TOKYO -- Nissan is considering giving its alliance partner Renault some seats on planned oversight committees after Renault expressed discontent with the envisioned governance reform, a source said.
The two-decade-old partnership of Nissan and Renault was plunged into a crisis after Renault's demand for a greater say in Nissan's new governance system drew rare public censure by Nissan.
Renault, which owns 43.4 percent of Nissan, signaled it would block Nissan from formally adopting an overhauled governance structure at a June 25 shareholder meeting -- unless Renault received representation on new Nissan committees.
Nissan is now considering having Renault executives as members of the nomination, audit and compensation committees, a person with direct knowledge said.
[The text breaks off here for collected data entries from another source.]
Calculated properties

AuMoNbRu (F$\bar{4}$3m, #216), at 2 GPa
functional: PBE
density of states within about 0.2 eV of the Fermi energy: 1.604 states/eV per atom
avg. Fermi velocity v$_F$: 2.381 10⁵ m/s

Heusler LiPd2Ge (Fm-3m)
functional: PBEsol
density of states within about 0.2 eV of the Fermi energy: 0.445 states/eV per atom
avg. Fermi velocity v$_F$: 7.156 10⁵ m/s
polycrystalline shear modulus in the Voigt-Reuss-Hill approximation: 24.82 GPa
Hill-averaged Young's modulus: 70.22 GPa
elastic stiffness coefficient c$_{11}$: 138.7 GPa
elastic stiffness coefficient c$_{12}$: 135.4 GPa

AgAuSn$_2$ (P$\bar{6}$m2, #187), constrained to the AuCuSn$_2$ lattice
functional: LDA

"Nissan will have to make concessions for our governance reform," the person said. "Whether two or three seats, we still don't know how many committees we will be giving to Renault, but we are in talks with Renault to give some seats to someone recommended by Renault."
Renault Chairman Jean-Dominique Senard said earlier in the week that he was confident of reaching an agreement with Nissan on the composition of the Japanese company's main board committees.
He said he would support Nissan's governance reform if Nissan allowed Renault's two representatives on Nissan's board to be part of its powerful committees.
Nissan had offered to let only Senard to sit on the committees but Renault is insisting its CEO Thierry Bollore also have a role.
A second source familiar with Nissan's thinking said that there is no agreement yet on Renault's recommendations and the two companies are still negotiating.
"There is still a gap ... both sides need to make concessions. The question is whether they can narrow (the gap)," this person said.